Floridians Remember The Challenger 25 Years Later
MIAMI (CBS4) -- A quarter century ago an explosion lit up the Florida sky.
It was on January 28th, 1986 the promise of space exploration seemed as endless as that clear Florida sky under which the space shuttle Challenger launched; 73 seconds later, tragedy struck.
An explosion claimed the lives of the seven astronauts aboard, including schoolteacher Christa McAuliffe.
Now, 25 years later South Floridians are remembering the Challenger disaster.
Ruiz was a fourth grader then. Now she is a school principal. We met her as she kept track of her schoolchildren on a field trip to the Miami Science Museum.

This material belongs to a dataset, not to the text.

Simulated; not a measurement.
{"formula": "Sc12Co6Pt", "space_group": "Im-3", "property": "plasma frequency and Fermi velocity", "method": {"name": "r²SCAN", "program": "The DFT code and BoltzTraP2 26.3.1", "known_error": "In our tests on 28 metals, its plasma frequencies missed the measured ones by 13% in the median and were mostly too high, most of all in the magnets Fe and FeSn, at 1.7 and 2.6 times the measured."}, "notes": ["BoltzTraP2 interpolated the bands from 98 irreducible k-points. The sums over the Fermi surface are at 300 K, without spin–orbit coupling. The plasma frequency is Drude's, unscreened. All electrons are taken to have one mean free path λ, which isn't calculated. Correlations that make electrons heavier are left out.", "These are the figures of the magnetic order that is given, and can change much with that order.", "The remaining notes are on the crystal's structure and ground state.", "r²SCAN puts the magnetic metals Cr, Fe and Co too low in energy beside many of their compounds, so one that has been made can seem unstable, most of all where that element is among its competing phases.", "r²SCAN can give a metal moments that are too large, or that the real one lacks, and can choose the wrong order."], "values": {"plasma_frequency_eV": 1.68, "rms_fermi_velocity_1e5_m_per_s": 1.66, "resistivity_times_mean_free_path_1e-16_ohm_m2": 33.1, "spin_polarisation_of_current_percent": -9}, "structure": {"cell": {"a": 8.885}, "sites": [["Sc", "24g", 0, 0.1918, 0.2917], ["Co", "12e", 0.1208, 0, 0.5], ["Pt", "2a", 0, 0, 0]], "relaxed_in": "r²SCAN", "starting_structure": "a calculated one from the Alexandria database"}, "ground_state": {"method": "r²SCAN", "program": "dft", "energy_above_hull_meV_per_atom": 94, "magnetic_order": "ferrimagnetic"}, "notes_on_the_results": {"notes": ["The mean plasma frequency is 1.13 eV for the majority spin and 1.25 eV for the minority spin, which add in squares. In these sums the two spins have 0.53 and 0.20 states per eV and atom, with root-mean-square velocities of 1.31 and 2.35 × 10⁵ m/s. With one relaxation time, the current's spin polarisation is 9%, in favour of the minority spin."]}, "run_times": {"this_property": ["r²SCAN single point with band energies, 5 runs (19 atoms, 256 k-points, spin-polarised): from 17 s (bands at 18 k-points) to 3.1 min (bands at 320 k-points) on 16 vCPUs, summing to 7.6 min.", "BoltzTraP2, band interpolation and Boltzmann transport, 3 runs (19 atoms): from 5 s (23 bands, 98 irreducible k-points) to 6 s (21 bands, 45 irreducible k-points) on 4 vCPUs (AMD EPYC), summing to 17 s.", "Together these used 2.0 vCPU-hours."]}}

"I do remember everyone watching (at her school), and I think as a child I didn't exactly understand what was going on," Ruiz told CBS4's Michael Williams.
NASA determined that on the bitterly cold launch day a rubber O-ring in one of the shuttle's twin solid rocket boosters had cracked, allowing a blowtorch hot flame to penetrate the external fuel tank.

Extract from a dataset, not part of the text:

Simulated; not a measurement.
{"formula": "NH4Cl", "space_group": "P-43m", "property": "the elastic constants, and the bulk, shear and Young's moduli, in a hybrid", "method": {"name": "small strains in a hybrid, starting from the crystal as relaxed in PBE0", "program": "dft", "run_in": "PBE0", "as_run": ["The DFT code strained the relaxed crystal in PBE0. Its stresses are corrected for a coarse k-mesh by runs of r²SCAN."], "in_general": "The crystal is strained slightly along each independent direction, in the hybrid that relaxed it and its own magnetic order. Each cell's atoms are relaxed on a coarse k-mesh, and r²SCAN's change of stress on a fine one corrects for that, except in a magnetic or correlated insulator, or where a strain nearly closes r²SCAN's gap. The moduli are Hill's means at 0 K. The DFT code relaxes the crystal and each strained cell's atoms, and gives the stresses. Our own scripts combine them and fit the constants.", "caveats": ["At room temperature it is cubic, with its NH₄ ions in two orientations at random. This is the cubic form that it takes when cold, in which they all have the same."]}, "notes": ["The DFT code strained the relaxed crystal in PBE0. Its stresses are corrected for a coarse k-mesh by runs of r²SCAN."], "structure": {"cell": {"a": 3.862}, "sites": [["N", "1a", 0, 0, 0], ["H", "4e", 0.154, 0.154, 0.154], ["Cl", "1b", 0.5, 0.5, 0.5]], "relaxed_in": "PBE0", "starting_structure": "a calculated one from the Materials Project"}, "values": {"bulk_modulus_in_GPa": 23, "shear_modulus_in_GPa": 12, "Young's_modulus_in_GPa": 31}, "notes_on_the_results": {"notes": ["Elastic constants in GPa (atoms relaxed under strains of about 1%): C₁₁ = 44.4, C₁₂ = 12.3, C₄₄ = 10.0.", "A polycrystal, by Hill's mean: bulk modulus 23.0 GPa, shear modulus 12.1 GPa, Young's modulus 30.9 GPa, Poisson's ratio 0.28.", "Held at the hybrid's lattice and not its own, and with its atoms relaxed, r²SCAN gives a bulk modulus of 23.3 GPa and a shear modulus of 13.0 GPa."]}, "run_times": {"this_calculation": ["r²SCAN relaxation in a fixed cell for the elastic constants, 3 runs (6 atoms, 500 k-points): from 4 s (3 steps) to 10 s (5 steps) on 4 vCPUs (Intel Xeon), summing to 24 s.", "PBE0 relaxation in a fixed cell for the elastic constants, 2 runs (6 atoms, 54 k-points, 1 step): 5 s each on 16 vCPUs (AMD EPYC).", "r²SCAN single point for the elastic constants, 4 runs (6 atoms): from 3 s (54 k-points) to 5 s (500 k-points) on 4 vCPUs, summing to 17 s.", "Together these used 5.4 vCPU-minutes."]}}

The Science Museum's Bill Dishong is the longtime producer of the Star Gazer program. He was at work on the fateful day of the Challenger tragedy.
Dishong said, "I was walking across the lobby of the museum to watch the launch, and the hot dog man came up and said, 'Can you believe it? The shuttle just blew up.' I didn't believe him. We went up (to the roof) and were able to see the circles of the solid boosters. It was heartbreaking."
The shuttle program endured a second tragedy when the space shuttle Columbia disintegrated on reentry in 2003, killing the seven astronauts headed home from a successful mission.
Now, 30 plus years after it began, the aging shuttle program is to be ended for good this year.
The Miami Science Museum's planetarium manager, Mark Bennett, said, "I wouldn't be teaching astronomy today if it was not for that (the space program). That is what sparked my interest and drove me to study astronomy and develop my love for space exploration."